The Benjamin Franklin Branch Library in Boyle Heights serves 16 local elementary schools — from public to private — but young students can't go to the busy library after school on Mondays due to deep budget cuts to the Los Angeles Public Library system.

“We no longer have Monday hours,” says Benjamin Franklin Branch manager Alicia Moguel, “so students and other people who rely on our services can't use them.”

Aside from the dying city of Detroit, Los Angeles is the only significant U.S. municipality to close down its entire library system two days a week.

Along with shuttered libraries on Sunday and Monday, L.A. public libraries operate under reduced hours and reduced staffed.

Moguel and her staff, which has been cut in half from four, full-time librarians to two, try their best to serve the public.

“We have a lot of foot traffic,” says the librarian. “We're busier than ever.”

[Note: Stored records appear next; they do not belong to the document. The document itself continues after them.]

Relaxed point defects in Hf6N (P-31m)

Each is one defect in a periodic cell, named by the atoms that it adds and removes. Nearby atoms may have rearranged, and its site needn't be the most stable one. Unless it was free, the lattice is the bulk crystal's, which may come from another functional.

Co in place of one Hf atom (CoHf47N8, net moment 1.8 μB), relaxed in r2SCAN:
56
Lattice="0 0 10.2446 5.5686 9.6451 0 -11.1372 0 0" pbc="T T T"
N -5.644 0 0.017
N -8.335 4.835 0
N -2.767 4.81 0
Hf -3.789 0 1.298
Hf -6.531 1.6 1.291
Hf -0.899 1.551 1.315
Hf -9.213 3.235 1.285
Hf -3.695 3.242 1.3
Hf -6.509 4.846 1.286
Hf -0.941 4.799 1.286
Hf -3.644 6.41 1.285
Hf 1.873 6.403 1.3
Hf -0.962 8.045 1.291
Hf 4.67 8.094 1.315
Co -9.586 0 1.421
Hf -7.421 0 3.804
Hf -1.818 0 3.819
Hf -10.192 1.539 3.781
Hf -4.678 1.58 3.813
Hf -1.861 3.236 3.817
Hf -7.407 3.277 3.83
Hf -4.595 4.84 3.812
Hf 0.973 4.805 3.812
Hf -7.43 6.409 3.817
Hf -1.839 6.368 3.83
Hf -4.623 8.106 3.781
Hf 0.891 8.065 3.813
N -11.133 0 5.107
N -5.578 0 5.106
N -2.786 4.816 5.123
N 2.783 4.83 5.123
Hf -9.306 0 6.425
Hf -3.743 0 6.408
Hf -6.477 1.571 6.418
Hf -0.88 1.575 6.425
Hf -9.261 3.242 6.421
Hf -3.698 3.243 6.42
Hf -6.527 4.829 6.417
Hf -0.959 4.816 6.417
Hf -3.693 6.403 6.421
Hf 1.871 6.402 6.42
Hf -6.448 8.07 6.425
Hf -0.908 8.074 6.418
Hf -7.427 0 8.94
Hf -1.824 0 8.946
Hf -1.867 3.234 8.945
Hf -7.418 3.26 8.939
Hf -4.587 4.835 8.95
Hf 0.982 4.81 8.95
Hf -1.849 6.385 8.939
Hf 3.702 6.411 8.945
Hf -10.191 1.554 9.001
Hf -4.677 1.572 8.953
Hf -4.623 8.091 9.001
Hf 0.891 8.073 8.953
N -0.007 0 10.225

Co in place of one N atom (CoHf48N7), relaxed in r2SCAN:
56
Lattice="0 0 10.2446 5.5686 9.6451 0 -11.1372 0 0" pbc="T T T"
Co -11.134 0.003 0.307
Hf -3.703 0.002 1.263
Hf -6.435 1.57 1.292
Hf -9.279 3.212 1.263
Hf -3.702 3.288 1.292
Hf -6.556 4.795 1.292
Hf -0.987 4.855 1.292
Hf -3.711 6.437 1.264
Hf 1.866 6.362 1.292
Hf -0.866 8.08 1.291
Hf -9.049 0.001 1.439
Hf -1.038 1.808 1.439
Hf -6.606 7.843 1.439
Hf -1.824 0.003 3.803
Hf -10.218 1.586 3.802
Hf -4.618 1.582 3.807
Hf -7.454 3.216 3.807
Hf 0.948 4.795 3.807
Hf -4.62 4.854 3.807
Hf -1.885 6.434 3.807
Hf -4.65 8.064 3.804
Hf 0.95 8.068 3.807
Hf -7.329 0.003 3.861
Hf -1.898 3.297 3.861
Hf -7.466 6.353 3.861
N -11.133 0.002 5.1
N -5.539 0.003 5.121
N -8.361 4.804 5.122
N -2.792 4.847 5.122
Hf -9.307 0.003 6.417
Hf -3.746 0.002 6.404
Hf -6.471 1.583 6.422
Hf -0.908 1.584 6.416
Hf -3.695 3.249 6.422
Hf -9.257 3.25 6.404
Hf -6.527 4.82 6.422
Hf -0.958 4.83 6.422
Hf -3.689 6.399 6.404
Hf 1.873 6.4 6.421
Hf -6.477 8.067 6.417
Hf -0.903 8.068 6.422
Hf -7.377 0.003 8.941
Hf -1.834 0.003 8.859
Hf -10.213 1.595 8.859
Hf -4.648 1.585 8.938
Hf -7.436 3.24 8.938
Hf -1.873 3.255 8.94
Hf -4.609 4.827 8.938
Hf 0.96 4.823 8.938
Hf -7.442 6.396 8.94
Hf -1.867 6.41 8.938
Hf -4.644 8.055 8.86
Hf 0.92 8.064 8.938
N -5.53 0.003 10.235
N -8.365 4.796 10.235
N -2.797 4.855 10.235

In fact, Moguel says “hundreds” of young students visit the library every week, with tables now jammed during the only two evenings that the Benjamin Franklin Branch stays open — three nights a week, the library closes at 5:30 p.m.

Besides kids, adults who don't have a computer at home need to use the library's computers to apply for jobs — the only way many employers will take an application.

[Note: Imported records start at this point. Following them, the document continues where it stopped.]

Relaxed structures: CsRbLi4Sb2

In CsRbLi4Sb2, a fraction x of the Sb atoms was replaced by Bi. Every composition used one cell of 8 atoms with 2 of these sites, and the atoms and the lattice relaxed.

CsRbLi4Sb2 (Pmm2), relaxed in AM05 (Quantum ESPRESSO):
{"group": "Pmm2", "cell": {"a": 4.794, "b": 7.429, "c": 6.879}, "sites": [["Cs", "1a", 0, 0, 0.0025], ["Li", "2g", 0, 0.1885, 0.5211], ["Li", "2h", 0.5, 0.3124, 0.6894], ["Rb", "1d", 0.5, 0.5, 0.2087], ["Sb", "1b", 0, 0.5, 0.7526], ["Sb", "1c", 0.5, 0, 0.4613]]}

CsRbLi4Sb2 (Pmm2), relaxed in LDA (SIESTA):
{"group": "Pmm2", "cell": {"a": 4.718, "b": 7.226, "c": 6.665}, "sites": [["Cs", "1a", 0, 0, 0.9968], ["Li", "2g", 0, 0.1926, 0.5127], ["Li", "2h", 0.5, 0.3088, 0.6976], ["Rb", "1d", 0.5, 0.5, 0.2141], ["Sb", "1b", 0, 0.5, 0.7621], ["Sb", "1c", 0.5, 0, 0.4524]]}

CsRbLi4BiSb (Pmm2), relaxed in PBEsol (VASP):
{"group": "Pmm2", "cell": {"a": 4.815, "b": 7.42, "c": 6.861}, "sites": [["Bi", "1b", 0, 0.5, 0.7612], ["Cs", "1a", 0, 0, 0.0028], ["Li", "2g", 0, 0.1873, 0.516], ["Li", "2h", 0.5, 0.3077, 0.69], ["Rb", "1d", 0.5, 0.5, 0.2121], ["Sb", "1c", 0.5, 0, 0.4578]]}

CsRbLi4BiSb (Pmm2), relaxed in r2SCAN (our DFT code):
{"group": "Pmm2", "cell": {"a": 4.851, "b": 7.537, "c": 6.959}, "sites": [["Bi", "1b", 0, 0.5, 0.7553], ["Cs", "1a", 0, 0, 0.0045], ["Li", "2g", 0, 0.1853, 0.5198], ["Li", "2h", 0.5, 0.3097, 0.6863], ["Rb", "1d", 0.5, 0.5, 0.21], ["Sb", "1c", 0.5, 0, 0.464]]}

CsRbLi4BiSb (Pmm2), relaxed in AM05 (Quantum ESPRESSO):
{"group": "Pmm2", "cell": {"a": 4.844, "b": 7.5, "c": 6.937}, "sites": [["Bi", "1b", 0, 0.5, 0.7585], ["Cs", "1a", 0, 0, 0.0036], ["Li", "2g", 0, 0.1857, 0.5185], ["Li", "2h", 0.5, 0.3086, 0.6872], ["Rb", "1d", 0.5, 0.5, 0.2116], ["Sb", "1c", 0.5, 0, 0.4607]]}

CsRbLi4BiSb (Pmm2), relaxed in LDA (SIESTA):
{"group": "Pmm2", "cell": {"a": 4.766, "b": 7.293, "c": 6.708}, "sites": [["Bi", "1b", 0, 0.5, 0.7683], ["Cs", "1a", 0, 0, 0.9979], ["Li", "2g", 0, 0.1901, 0.5101], ["Li", "2h", 0.5, 0.3051, 0.6956], ["Rb", "1d", 0.5, 0.5, 0.2169], ["Sb", "1c", 0.5, 0, 0.4515]]}

CsRbLi4Bi2 (Pmm2), relaxed in PBEsol (VASP):
{"group": "Pmm2", "cell": {"a": 4.867, "b": 7.45, "c": 6.934}, "sites": [["Bi", "1b", 0, 0.5, 0.7636], ["Bi", "1c", 0.5, 0, 0.4508], ["Cs", "1a", 0, 0, 0.0003], ["Li", "2g", 0, 0.1912, 0.5177], ["Li", "2h", 0.5, 0.3098, 0.6927], ["Rb", "1d", 0.5, 0.5, 0.2105]]}

CsRbLi4Bi2 (Pmm2), relaxed in r2SCAN (our DFT code):
{"group": "Pmm2", "cell": {"a": 4.905, "b": 7.574, "c": 7.033}, "sites": [["Bi", "1b", 0, 0.5, 0.7574], ["Bi", "1c", 0.5, 0, 0.4572], ["Cs", "1a", 0, 0, 0.0022], ["Li", "2g", 0, 0.1892, 0.5214], ["Li", "2h", 0.5, 0.3119, 0.6889], ["Rb", "1d", 0.5, 0.5, 0.2086]]}

CsRbLi4Bi2 (Pmm2), relaxed in AM05 (Quantum ESPRESSO):
{"group": "Pmm2", "cell": {"a": 4.901, "b": 7.543, "c": 7.016}, "sites": [["Bi", "1b", 0, 0.5, 0.7601], ["Bi", "1c", 0.5, 0, 0.4537], ["Cs", "1a", 0, 0, 0.001], ["Li", "2g", 0, 0.1898, 0.5204], ["Li", "2h", 0.5, 0.3111, 0.69], ["Rb", "1d", 0.5, 0.5, 0.2103]]}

“We have people in our community who have been hit hard by the economic crisis,” says Moguel.

It's a shocking situation, in which politicians have quickly turned one of the largest and most respected library systems in the country into an institution that's now less student-friendly, less senior citizen-friendly, and less family-friendly.

L.A. Weekly, in fact, uncovered these embarrassing truths in the widely-read feature story “City of Airheads,” which outraged many L.A. residents.

But Measure L, an initiative authored by L.A. City Councilman Bernard Parks, seeks to help those kids and families by better funding L.A.'s public libraries.

The ballot measure will not increase taxes, but dedicates a slightly larger slice of existing money in the city's general fund to the library system.

Measure L has been endorsed by Valley Industry and Commerce Association, AFL-CIO's Los Angeles County Federation of Labor, the Los Angeles NAACP, the PEN Center USA, former Mayor of Los Angeles Richard Riordan, and many other politicians, labor unions, and civic groups.

On March 8, voters will ultimately decide if Measure L will pass or fail, and if L.A.'s public libraries will or will not suffer more drastic budget cuts in the future.